It is odd to see Bullabulling Gold (BGL:AIM) jump 9.1% to 1.5p on a revised mine plan. A 15.2% internal rate of return (IRR) before tax is unattractive and we're surprised to see the economic study uses a gold price much higher than today's levels. Most studies use a conservative long-term gold price to stress test the project economics and we believe Bullabulling's study figure of $1,371 per ounce is far too high.
While the Australia-based asset would squeeze out a profit if in production today, Bullabulling still needs to raise a large amount of cash in order to construct the mine. With such minimal returns on offer, we don't believe the financing will be easy.
Gold is trading at $1,241 per ounce, more than 9% below the figure used in Bullabulling's study. Gold bulls may argue that the current price is only a temporary low and the metal is primed to bounce back up. We would disagree, believing that gold has further to fall - in line with a view presented in the 9 May issue of Shares where we debated the future for copper and gold.
Bullabulling's share price has been in freefall since it was created from the merger of GGG Resources and Auzex Resources in March 2012. Shares has been negative on the stock since January 2012 where we said to 'sell' at 14.25p. The stock has subsequently fallen by 89.5% in value. Our view was based on disappointing cost estimates for running its mine and failure to find someone to run the business. The heads of the merged businesses historically clashed over development plans, so the only way for the merger to have any chance of success was to bring in an independent board.
In February this year, we reiterated a 'sell' on Bullabulling at 5.88p after it published a more detailed economic study. Costs were higher and it slapped a 22% IRR on the asset. At the time, the study used a very high long-term gold price of $1,622 per ounce. We said analysts would use $1,300 per ounce in their models, a more realistic long-term price.
The sharp correction in gold since April means that financial models should really use a much lower price than $1,300. Amid growing signs that the US will withdraw its monetary stimulus programme as the economy strengthens, together with a slowly-improving view of the Eurozone, there are far fewer reasons for investors to be wanting to hold gold, deemed an 'insurance asset' in times of financial and political strife.

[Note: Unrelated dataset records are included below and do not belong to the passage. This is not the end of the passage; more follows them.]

Calculated properties

With HSE06 with spin-orbit coupling, we obtain for ZnInGa₂As₃Te (space group Pc) an offset of the smallest direct gap above the band gap from the HSE06 hybrid functional with spin-orbit interaction of 0.00 eV.
With r²SCAN, we obtain for Hf₅Si₃ (space group I4/mcm) a crystallographic density Dx of 11.11 g cm⁻³, a formation energy with respect to competing phases of 79 meV per atom, a cohesive energy Ec of 6.47 eV atom⁻¹ and a total DOS at the Fermi energy of 0.95 per eV per atom. Experiment gives Hf5Si3 (P63/mcm) a density of 10.837 g/cm³ (X-ray).
With HSE, we obtain for Ca₉Ge₂S₈ (space group P2) a calculated minimum vertical gap between the valence and conduction bands of 1.63 eV and a calculated fundamental gap including spin–orbit effects of 1.58 eV.
Calculations on pseudowollastonite-type SrGeO₃ with r²SCAN yield a bulk modulus of 71 GPa. Experimentally, SrGeO3 (Pm-3m) has a bulk modulus of 194 GPa (powder X-ray diffraction in a diamond anvil cell).
With r²SCAN+DMFT on the frontier bands at 600 K, we obtain for AlTiO3 (space group R-3) (bands: r2scan, kelvin: 600) an instantaneous local magnetic moment along one axis from DMFT on the frontier bands of 1 Bohr magnetons.
With r²SCAN+rVV10, we obtain for Sr₄YAlO₆Cl₂ (space group Pmma) a formation energy with respect to competing phases of 32 meV per atom.
With r²SCAN, we obtain for the MgSc₆Hf(AsO₄)₈(102) surface (space group I4̄2m) a surface energy per unit area of 1.75 J m⁻².
Calculations on Cs6TaO4 (space group C2221) with r²SCAN+rVV10 (remark: the magnetic order is undecided) yield a net magnetic moment μ of 0.06 Bohr magnetons per atom.
With r²SCAN, we obtain for A15 Mo3Si (space group Pm-3n) (slab: large) an O adsorption energy (r2SCAN) of -1.64 eV.
With r²SCAN, we obtain for the TiNbMoN₃(101̄1) surface (space group R3c) a surface energy per unit area of 2.59 J m⁻².
With r²SCAN, we obtain for La₅Si₃O₁₃ (space group P6₃/m) an elongation of the crystal's equilibrium form of 1.47, a flatness of the minimum-surface-energy crystal shape of 1, a relative area of the most exposed facet family in the Wulff construction of 67 %, a mean specific surface energy of the Wulff polyhedron of 0.61 J m⁻², a ΔEf (5 nm particle) of -3.425 eV atom⁻¹ and a Wulff shape sphericity Ψ of 0.90.
Calculations on IrTe2 (space group Pa-3) with r²SCAN+rVV10 yield a net magnetic moment μ of 0.00 Bohr magnetons per atom.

Bullabulling's new study shows a reduction in operating costs but higher capital expenditure. It needs A$440.4 million to start production. An additional $10.5 million is then needed for more mobile equipment as mining ramps up and the pit becomes deeper; and A$54.4 million is needed for sustaining capital.
The all-in cash costs - which include the cost of mining, royalties and sustaining capital - come to $930 per ounce. Against other gold mining projects in the world, that's not too bad. The bugbear for us is the large cost of bringing the project into production and the low rate of return. Our negative stance on the stock remains unchanged and we wouldn't be surprised to see long-suffering investors sell into any share price strength.